As long as you don't shard your index, you will have no problem migrating
to solrcloud.
The problem with the shards appears in the following scenario (note that
the problem below also applies in a solr standalone enviroment with
distributed search):
Shard1: DATA_SOURCE1 (3 docs), DATA_SOURCE2 (2 docs), DATA_SOURCE3 (2 docs).
Shard2: DATA_SOURCE3 (2 docs), DATA_SOURCE2 (1 docs).
If you make a distributed search across these two shards, faceting
dataSourceName with a limit of 1, it will ask for the top 1 in the first
shard (DATA_SOURCE1 (3 docs)) and for the top 1 in the second shard
(DATA_SOURCE3
(2 docs)). After that it will merge the results and return DATA_SOURCE1 (3
docs), when it should have return DATA_SOURCE3 (4 docs).
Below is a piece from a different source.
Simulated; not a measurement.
{"material": "amorphous Sc₀.₈Al₀.₂O₁.₅ on 4H-SiC", "family": "amorphous insulators on GaN and silicon carbide", "design": {"channel": "4H-SiC", "host": "Sc", "guest": "Al", "share": 0.2, "nitrogen": 0}, "what": "one periodic stack of amorphous Sc₀.₈Al₀.₂O₁.₅ and 4H-SiC(0001), with two interfaces", "formula": "Al8Sc32C120H24O72Si120", "method": "Quenched from the melt with the learned potential PET-MAD, and partly relaxed in r²SCAN with the channel's inner planes held. The barriers use this stack's line-up, HSE06 edges for the channel, and dielectric-dependent PBE0 edges for the vibrating glass. The channel is two mirrored halves, whose backs are capped with hydrogen and face each other across a gap.", "check_against_measurements": {"summary": "Barriers for holes were compared with 18 photoemission values from three groups, mostly of simple oxides on GaN. A change of insulator within one group's values was 0.63 eV off, against 1.03 eV for predicting no change, but among the metal oxides alone it was hardly better than predicting no change. Barriers for electrons failed the same check (1.6 eV off, no better than no change), and oxynitrides, the interface's own dipole and the other properties are unchecked.", "properties": {"barrier for holes": {"bar": "missed, with an error in a change of 0.63 eV, where 0.5 was allowed and predicting no change gives 1.03", "least_change_taken_as_resolved": "0.65 eV"}}, "failed": {"barrier for electrons": "an error in a change of 1.63 eV, against a bar of 0.50 and 1.60 for predicting no change"}}, "known_limit": "Against 12 measured cases on GaN and SiC, ten of this method's conduction edges were within about 0.8 eV, as often high as low. MgO's was about 3 eV too low, and that of an oxide of Al and Ti 1.5 eV too high. So a change in the barrier for electrons between insulators was no better than predicting none.", "caveats": ["By our own rule, a cell is partly crystallised if its cations' strongest Bragg peak is over half a perfect crystal's. Glassy ones have 0.15 to 0.4 of it, and some lie between.", "The hybrid's gaps of these glasses can miss those of real films by about 2 eV either way. Silica's is 9.9 eV against a measured 8.9 (Afanas'ev and Stesmans, 2000), and MgO's barriers on GaN are 2.3 eV for holes and 0.1 for electrons, against a measured 1.2 and 2.8 (Supardan and colleagues, 2019)."], "quench_ps": 13.8, "partly_crystallised": false, "strongest_bragg_peak_of_the_cations": 0.331, "barriers_ev": {"electrons": 0.119, "holes": 2.781}, "r2scan_gap_at_one_k_point_ev": 2.25, "largest_force_left_ev_angstrom": 0.048, "structure_from_learned_potential": {"lattice_angstrom": [[9.228, 5.328, 0.0], [-9.228, 5.328, 0.0], [0.0, 0.0, 45.824]], "sites_fractional": [["Si", 0.0035, 0.5048, 0.5984], ["Si", 0.1692, 0.837, 0.597], ["Si", 0.0025, 0.0014, 0.5968], ["Si", 0.1688, 0.3381, 0.5979], ["Si", 0.3352, 0.6735, 0.5991], ["Si", 0.3351, 0.169, 0.5966], ["Si", 0.5007, 0.503, 0.5985], ["Si", 0.6695, 0.8369, 0.599], ["Si", 0.5039, 0.0064, 0.5987], ["Si", 0.6693, 0.3377, 0.5992], ["Si", 0.8321, 0.6672, 0.5979], ["Si", 0.8352, 0.1689, 0.598], ["C", 0.1691, 0.6707, 0.5842], ["C", 0.3355, 0.0024, 0.5839], ["C", 0.1685, 0.1709, 0.5838], ["C", 0.3349, 0.5053, 0.5851], ["C", 0.5025, 0.8378, 0.5853], ["C", 0.502, 0.3366, 0.5845], ["C", 0.6669, 0.6688, 0.5847], ["C", 0.8354, 0.0016, 0.5842], ["C", 0.6691, 0.1711, 0.5847], ["C", 0.8355, 0.5024, 0.5847], ["C", 0.0004, 0.8334, 0.584], ["C", 0.0023, 0.3374, 0.5846], ["Si", 0.1672, 0.6673, 0.5431], ["Si", 0.3338, 0.0002, 0.5429], ["Si", 0.1668, 0.1677, 0.5428], ["Si", 0.3335, 0.5011, 0.5435], ["Si", 0.5004, 0.8341, 0.5437], ["Si", 0.5005, 0.334, 0.5432], ["Si", 0.6665, 0.6669, 0.5433], ["Si", 0.8333, 0.0, 0.5432], ["Si", 0.6669, 0.1674, 0.5435], ["Si", 0.8335, 0.5001, 0.5434], ["Si", 0.9997, 0.8329, 0.5429], ["Si", 0.0003, 0.3341, 0.5433], ["C", 0.1667, 0.5, 0.5295], ["C", 0.3333, 0.8333, 0.5295], ["C", 0.1667, 1.0, 0.5295], ["C", 0.3333, 0.3333, 0.5295], ["C", 0.5, 0.6667, 0.5295], ["C", 0.5, 0.1667, 0.5295], ["C", 0.6667, 0.5, 0.5295], ["C", 0.8333, 0.8333, 0.5295], ["C", 0.6667, 1.0, 0.5295], ["C", 0.8333, 0.3333, 0.5295], ["C", 0.0, 0.6667, 0.5295], ["C", 0.0, 0.1667, 0.5295], ["Si", 0.1667, 0.5, 0.4881], ["Si", 0.3333, 0.8333, 0.4881], ["Si", 0.1667, 1.0, 0.4881], ["Si", 0.3333, 0.3333, 0.4881], ["Si", 0.5, 0.6667, 0.4881], ["Si", 0.5, 0.1667, 0.4881], ["Si", 0.6667, 0.5, 0.4881], ["Si", 0.8333, 0.8333, 0.4881], ["Si", 0.6667, 1.0, 0.4881], ["Si", 0.8333, 0.3333, 0.4881], ["Si", 0.0, 0.6667, 0.4881], ["Si", 0.0, 0.1667, 0.4881], ["C", 0.1667, 0.6667, 0.4744], ["C", 0.3333, 0.0, 0.4744], ["C", 0.1667, 0.1667, 0.4744], ["C", 0.3333, 0.5, 0.4744], ["C", 0.5, 0.8333, 0.4744], ["C", 0.5, 0.3333, 0.4744], ["C", 0.6667, 0.6667, 0.4744], ["C", 0.8333, 0.0, 0.4744], ["C", 0.6667, 0.1667, 0.4744], ["C", 0.8333, 0.5, 0.4744], ["C", 0.0, 0.8333, 0.4744], ["C", 0.0, 0.3333, 0.4744], ["Si", 0.1667, 0.6667, 0.4332], ["Si", 0.3333, 0.0, 0.4332], ["Si", 0.1667, 0.1667, 0.4332], ["Si", 0.3333, 0.5, 0.4332], ["Si", 0.5, 0.8333, 0.4332], ["Si", 0.5, 0.3333, 0.4332], ["Si", 0.6667, 0.6667, 0.4332], ["Si", 0.8333, 0.0, 0.4332], ["Si", 0.6667, 0.1667, 0.4332], ["Si", 0.8333, 0.5, 0.4332], ["Si", 0.0, 0.8333, 0.4332], ["Si", 0.0, 0.3333, 0.4332], ["C", 1.0, 0.5, 0.4196], ["C", 0.1667, 0.8333, 0.4196], ["C", 0.0, 0.0, 0.4196], ["C", 0.1667, 0.3333, 0.4196], ["C", 0.3333, 0.6667, 0.4196], ["C", 0.3333, 0.1667, 0.4196], ["C", 0.5, 0.5, 0.4196], ["C", 0.6667, 0.8333, 0.4196], ["C", 0.5, 1.0, 0.4196], ["C", 0.6667, 0.3333, 0.4196], ["C", 0.8333, 0.6667, 0.4196], ["C", 0.8333, 0.1667, 0.4196], ["Si", 1.0, 0.5, 0.3782], ["Si", 0.1667, 0.8333, 0.3782], ["Si", 0.0, 0.0, 0.3782], ["Si", 0.1667, 0.3333, 0.3782], ["Si", 0.3333, 0.6667, 0.3782], ["Si", 0.3333, 0.1667, 0.3782], ["Si", 0.5, 0.5, 0.3782], ["Si", 0.6667, 0.8333, 0.3782], ["Si", 0.5, 1.0, 0.3782], ["Si", 0.6667, 0.3333, 0.3782], ["Si", 0.8333, 0.6667, 0.3782], ["Si", 0.8333, 0.1667, 0.3782], ["C", 0.1667, 0.6667, 0.3645], ["C", 0.3333, 0.0, 0.3645], ["C", 0.1667, 0.1667, 0.3645], ["C", 0.3333, 0.5, 0.3645], ["C", 0.5, 0.8333, 0.3645], ["C", 0.5, 0.3333, 0.3645], ["C", 0.6667, 0.6667, 0.3645], ["C", 0.8333, 0.0, 0.3645], ["C", 0.6667, 0.1667, 0.3645], ["C", 0.8333, 0.5, 0.3645], ["C", 0.0, 0.8333, 0.3645], ["C", 0.0, 0.3333, 0.3645], ["H", 0.1667, 0.6667, 0.3411], ["H", 0.3333, 0.0, 0.3411], ["H", 0.1667, 0.1667, 0.3411], ["H", 0.3333, 0.5, 0.3411], ["H", 0.5, 0.8333, 0.3411], ["H", 0.5, 0.3333, 0.3411], ["H", 0.6667, 0.6667, 0.3411], ["H", 0.8333, 0.0, 0.3411], ["H", 0.6667, 0.1667, 0.3411], ["H", 0.8333, 0.5, 0.3411], ["H", 0.0, 0.8333, 0.3411], ["H", 0.0, 0.3333, 0.3411], ["Si", 0.9997, 0.504, 0.9983], ["Si", 0.1707, 0.8351, 0.0002], ["Si", 0.0039, 0.0013, 0.9996], ["Si", 0.1682, 0.3354, 0.0009], ["Si", 0.3357, 0.6683, 0.0007], ["Si", 0.3352, 0.1675, 0.9984], ["Si", 0.5003, 0.5004, 0.0006], ["Si", 0.6687, 0.8348, 0.9993], ["Si", 0.5039, 0.0031, 0.9994], ["Si", 0.6679, 0.3389, 0.997], ["Si", 0.8342, 0.6721, 0.0011], ["Si", 0.8341, 0.1667, 0.9994], ["C", 0.1674, 0.6671, 0.0135], ["C", 0.3369, 0.0023, 0.0134], ["C", 0.1692, 0.1683, 0.0134], ["C", 0.3338, 0.5014, 0.0143], ["C", 0.5026, 0.8361, 0.0134], ["C", 0.5009, 0.3332, 0.013], ["C", 0.6663, 0.669, 0.0143], ["C", 0.8358, 0.0007, 0.0132], ["C", 0.669, 0.1709, 0.0123], ["C", 0.8338, 0.5023, 0.0128], ["C", 0.0044, 0.8367, 0.0139], ["C", 0.9996, 0.3358, 0.0129], ["Si", 0.1664, 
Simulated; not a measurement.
{"material": "amorphous Al₆₀Si₃₂Y₈ oxide", "family": "silicate glasses and oxynitrides", "design": {"base": "Al", "second": "Si", "second_percent": 32, "third": "Y", "third_percent": 8, "fourth": null, "fourth_percent": 0, "nitrogen": 0}, "nominal_atomic_percent": {"Al": 22.56, "O": 62.41, "Si": 12.03, "Y": 3.01}, "method": "One cell of this glass, which learned potentials quenched from the melt and DFT then relaxed. One cell's values scatter about the glass's. Springs kept the hot anions from pairing. So fast a quench leaves more disorder than a real glass has, and the composition may really crystallise or unmix. VASP then calculated the cells in r²SCAN+rVV10 at one k-point, without spin. A cell counts as relaxed if no force is over 0.15 eV/Å. A learned potential proposes how the ions follow a strain or a field, and directions in which it slides are pinned. That can leave one cell's modulus a fifth too high. The moduli are Voigt's averages, an upper bound. Neighbours are counted within 1.32 times the cation's usual distance to its three nearest anions, and their means are over the cations. The mean bond length averages each kind of bond's median. The formation energy is from the elements' crystals and molecules, whose runs had their own cutoff and k-meshes, with no correction. The electrons' responses are plain r²SCAN's. The spectrum is of independent electrons on a finer mesh, with the empty bands raised by HSE06's shift. Tauc's line is fitted where α is 30,000 to 200,000 per cm, and no gap is given where it ends well below the cells' lowest transitions. The index is at 633 nm, from ε∞ in a finite field, with that spectrum's dispersion.", "check_against_measurements": {"summary": "Against measurements on dense films and bulk glasses of oxides and oxynitrides, this method's mean error, and its root-mean-square error in a change, were: density 1% low and 5% (45 cases); Young's modulus 18% low and 21% (29 cases); index 1% high and 3% (34 cases); dielectric constant κ 3% low and 37% (76 cases); Tauc gap 13% low and 23% (31 cases, and 1 with no value). Over amorphous materials of all sorts, they were 1% high and 2% for 50 bond lengths, and 1% high and 13% for 53 coordination numbers. No formation energy or thermal conductivity was compared.", "properties": {"density": {"bar": "met", "least_change_taken_as_resolved": "12%"}, "Young's modulus": {"bar": "missed, with an error in a change of 21% (23% among films), against a bar of 11% and 64% for predicting no change", "least_change_taken_as_resolved": "26%"}, "refractive index": {"bar": "missed, with an error in a change of 4.1% among films, against a bar of 3.5% and 19% for predicting no change", "least_change_taken_as_resolved": "7%"}, "dielectric constant κ": {"bar": "missed, with an error in a change of 37% (45% among films), against a bar of 15% and 90% for predicting no change", "least_change_taken_as_resolved": "45%"}, "Tauc gap": {"bar": "missed, with an error in a change of 23%, against a bar of 9% and 39% for predicting no change", "least_change_taken_as_resolved": "26%"}, "mean bond length": {"bar": "missed, with an error in a change of 2.7% among films, against a bar of 2% and 22% for predicting no change", "least_change_taken_as_resolved": "4%"}, "mean coordination number": {"bar": "missed, with an error in a change of 13% (15% among films), against a bar of 10% and 69% for predicting no change", "least_change_taken_as_resolved": "17%"}}}, "atoms_in_the_cell": {"Al": 23, "O": 63, "Si": 12, "Y": 3}, "density_g_per_cm3": 3.127, "youngs_modulus_gpa": 121.58, "mean_coordination": 4.632, "mean_bond_length_angstrom": 1.837, "formation_energy_ev_per_atom": -3.182, "bulk_modulus_gpa": 82.581, "shear_modulus_gpa": 48.453, "failures": [], "structure_from_the_learned_potential": {"cubic_cell_side_angstrom": 10.602, "positions_angstrom": {"Al": [[2.035, 2.95, 3.701], [5.675, 5.41, 6.281], [9.974, 0.81, 8.018], [7.98, 10.044, 10.183], [8.691, 4.742, 5.01], [5.119, 3.958, 3.484], [4.33, 2.906, 1.238], [0.232, 4.906, 10.375], [5.156, 6.887, 3.549], [1.716, 7.322, 10.094], [0.142, 3.402, 6.162], [8.573, 0.36, 2.464], [5.523, 8.393, 6.128], [0.135, 5.978, 7.436], [8.005, 1.6, 5.519], [1.856, 1.077, 5.732], [4.441, 5.89, 0.718], [3.355, 4.123, 6.485], [7.783, 5.719, 2.489], [4.59, 3.435, 8.893], [7.736, 8.387, 2.24], [7.312, 6.954, 10.31], [7.52, 2.833, 2.504]], "O": [[10.532, 9.791, 7.668], [10.293, 5.17, 5.852], [7.493, 5.522, 6.129], [6.257, 1.549, 5.646], [0.741, 8.59, 0.13], [0.145, 5.684, 1.286], [7.506, 8.488, 9.553], [1.501, 3.676, 10.301], [8.748, 0.035, 5.756], [9.542, 3.747, 10.186], [1.774, 0.36, 0.819], [7.652, 5.45, 9.543], [9.198, 6.876, 7.622], [5.761, 2.789, 2.264], [6.615, 0.305, 9.533], [9.39, 0.356, 9.747], [3.446, 3.361, 2.748], [7.081, 2.88, 9.824], [3.714, 9.711, 10.191], [4.472, 4.256, 10.585], [4.07, 0.193, 2.038], [5.221, 9.699, 4.844], [7.628, 9.864, 1.325], [6.276, 7.181, 7.53], [8.237, 7.019, 1.233], [2.949, 3.15, 8.086], [7.616, 8.204, 5.806], [9.045, 3.084, 5.497], [1.842, 1.236, 3.936], [10.158, 8.441, 5.353], [4.695, 4.26, 5.176], [3.681, 0.934, 5.849], [0.517, 4.063, 7.837], [1.72, 9.864, 5.691], [1.229, 7.6, 7.101], [2.002, 3.332, 5.483], [5.563, 7.036, 0.075], [0.378, 1.641, 6.532], [3.883, 8.215, 6.887], [1.641, 8.835, 2.498], [5.695, 9.954, 7.167], [7.706, 4.355, 1.33], [7.193, 4.358, 3.727], [4.848, 4.672, 7.626], [0.621, 6.188, 9.264], [3.704, 7.803, 3.25], [0.612, 3.766, 3.078], [7.957, 1.51, 3.687], [6.81, 7.195, 3.137], [8.571, 1.866, 1.427], [10.213, 10.466, 1.866], [5.259, 6.809, 5.256], [8.228, 1.617, 7.706], [2.758, 6.75, 0.995], [8.494, 9.326, 3.529], [2.627, 5.701, 6.737], [9.336, 5.605, 3.462], [4.9, 5.505, 2.465], [3.828, 1.8, 0.008], [1.457, 6.308, 3.363], [0.738, 1.682, 8.958], [5.462, 2.122, 8.139], [3.075, 7.209, 9.007]], "Si": [[8.756, 9.201, 5.131], [2.829, 7.145, 7.394], [0.871, 9.666, 1.291], [7.791, 6.97, 6.94], [6.898, 1.671, 8.701], [3.449, 0.318, 0.569], [7.971, 4.102, 10.325], [2.345, 7.342, 2.505], [5.223, 0.398, 5.985], [0.595, 9.016, 6.475], [1.471, 3.097, 8.776], [0.251, 5.316, 2.833]], "Y": [[5.251, 8.846, 9.056], [10.472, 1.765, 0.425], [3.276, 10.074, 3.846]]}}, "structure_relaxed_by_dft": {"cubic_cell_side_angstrom": 10.583, "positions_angstrom": {"Al": [[2.023, 2.945, 3.696], [5.668, 5.423, 6.303], [9.958, 0.805, 8.004], [7.962, 10.022, 10.155], [8.678, 4.735, 5.002], [5.113, 3.949, 3.488], [4.314, 2.895, 1.24], [0.226, 4.9, 10.35], [5.148, 6.874, 3.548], [1.726, 7.312, 10.072], [0.147, 3.399, 6.151], [8.545, 0.362, 2.459], [5.527, 8.39, 6.113], [0.143, 5.971, 7.421], [7.996, 1.604, 5.515], [1.856, 1.073, 5.725], [4.435, 5.878, 0.721], [3.371, 4.098, 6.476], [7.767, 5.707, 2.483], [4.583, 3.41, 8.893], [7.724, 8.37, 2.234], [7.305, 6.947, 10.286], [7.5, 2.83, 2.504]], "O": [[10.522, 9.767, 7.659], [10.285, 5.164, 5.837], [7.488, 5.513, 6.114], [6.248, 1.568, 5.627], [0.739, 8.572, 0.123], [0.135, 5.674, 1.281], [7.5, 8.47, 9.513], [1.49, 3.666, 10.295], [8.735, 0.039, 5.755], [9.515, 3.74, 10.158], [1.762, 0.366, 0.821], [7.635, 5.448, 9.508], [9.193, 6.868, 7.618], [5.744, 2.776, 2.267], [6.592, 0.305, 9.529], [9.366, 0.362, 9.725], [3.433, 3.357, 2.748], [7.032, 2.888, 9.79], [3.681, 9.684, 10.16], [4.461, 4.251, 10.573], [4.071, 0.203, 2.017], [5.222, 9.699, 4.836], [7.612, 9.842, 1.315], [6.256, 7.139, 7.518], [8.23, 7.006, 1.227], [2.946, 3.145, 8.076], [7.596, 8.198, 5.814], [9.032, 3.082, 5.497], [1.838, 1.231, 3.926], [10.139, 8.42, 5.34], [4.701, 4.255, 5.178], [3.674, 0.945, 5.855], [0.517, 4.056, 7.827], [1.728, 9.842, 5.678], [1.239, 7.574, 7.074], [2.003, 3.32, 5.477], [5.562, 7.028, 0.09], [0.38, 1.638, 6.525], [3.888, 8.216, 6.877], [1.63, 8.817, 2.495], [5.703, 9.944, 7.159], [7.675, 4.353, 1.32], [7.186, 4.347, 3.716], [4.857, 4.646, 7.633], [0.633, 6.177, 9.242], [3.707, 7.799, 3.24], [0.596, 3.752, 3.073], [7.947, 1.51, 3.683], [6.799, 7.177, 3.129], [8.545, 1.869, 1.419], [10.185, 10.45, 1.868], [5.257, 6.804, 5.25], [8.204, 1.612, 7.688], [2.758, 6.738, 0.993], [8.46, 9.312, 3.527], [2.654, 5.682, 6.716], [9.315, 5.606, 3.461], [4.888, 5.494, 2.466], [3.812, 1.807, 10.57], [1.459, 6.292, 3.366], [0.741, 1.668, 8.949], [5.427, 2.088, 8.109], [3.086, 7.187, 8.988]], "Si": [[8.737, 9.187, 5.126], [2.841, 7.127, 7.372], [0.858, 9.648, 1.286], [7.783, 6.952, 6.94], [6.869, 1.66, 8.678], [3.433, 0.322, 0.55], [7.942, 4.096, 10.296], [2.345, 7.329, 2.503], [5.219, 0.415, 5.986], [0.603, 8.992, 6.461], [1.471, 3.084, 8.764], [0.245, 5.31, 2.829]], "Y": [[5.224, 8.82, 9.035], [10.452, 1.77, 0.429], [3.279, 10.067, 3.831]]}}, "run_times": ["melt and quench on the learned potential PET-MAD-S 1.6 (with VASP's single points, to correct its pressure), 6 runs (96 to 101 atoms): 4,773 to 7,617 s each on 4 vCPUs (AMD EPYC).", "r²SCAN+rVV10 relaxation in VASP, 6 runs (96 to 101 atoms): 273 to 449 s each on 16 vCPUs (AMD EPYC, Intel Xeon).", "r²SCAN response to a field in VASP, 4 runs (96 to 101 atoms): 503 to 1,312 s each on 16 vCPUs (AMD EPYC, Intel Xeon).", "r²SCAN+rVV10 force constants in VASP, 4 runs (96 to 101 atoms): 368 to 508 s each on 16 vCPUs (AMD EPYC, Intel Xeon).", "r²SCAN+rVV10 elastic constants in VASP, 6 runs (96 to 101 atoms): 728 to 1,159 s each on 16 vCPUs (AMD EPYC, Intel Xeon).", "HSE06 levels in VASP, 4 runs (96 to 101 atoms): 94 to 185 s each on 16 vCPUs (AMD EPYC, Intel Xeon).", "r²SCAN optical spectrum in VASP, 4 runs (96 to 101 atoms): 373 to 647 s each on 16 vCPUs (AMD EPYC, Intel Xeon)."]}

Summarizing: if you make a distributed search with a facet.limit, there is
a chance that the count is not correct (it also applies to stats).
2016-07-07 15:28 GMT-03:00 Whelan, Andy <aw...@srcinc.com>:
> Hello,
>
> I have am somewhat of a novice when it comes to using SOLR in a
> distributed SolrCloud environment. My team and I are doing development work
> with a SOLR core. We will shortly be transitioning over to a SolrCloud
> environment.
>
> My question specifically has to do with Facets in a SOLR cloud/collection
> (distributed environment). The core I am working with has a field
> "dataSourceName" defined as following in its schema.xml file.
>
> <field name="dataSourceName" type="string" indexed="true" stored="true"
> required="true"/>
>
> I am using the following facet query which works fine in more Core based
> index
>
>
> http://localhost:8983/solr/gamra/select?q=*:*&rows=0&facet=true&facet.field=dataSourceName
>
> It returns counts for each distinct dataSourceName as follows (which is
> the desired behavior).
>
> <lst name="facet_fields">
> <lst name="dataSourceName">
> <int name="DATA_SOURCE1">169</int>
> <int name=" DATA_SOURCE2">121</int>
> <int name=" DATA_SOURCE3">68</int>
> </lst>
> </lst>
>
> I am wondering if this should work fine in the SOLR Cloud as well? Will
> this method give me accurate counts out of the box in a SOLR Cloud
> configuration?
>
> Thanks
> -Andrew
>
> PS: The reason I ask is because I know there is some estimating performed
> in certain cases for the Facet "unique" function (as is outlined here:
> http://yonik.com/solr-count-distinct/ ). So I guess I am wondering why
> folks wouldn't just do what I have done vs going throught the trouble of
> using the unique(dataSourceName) function?
>
>
>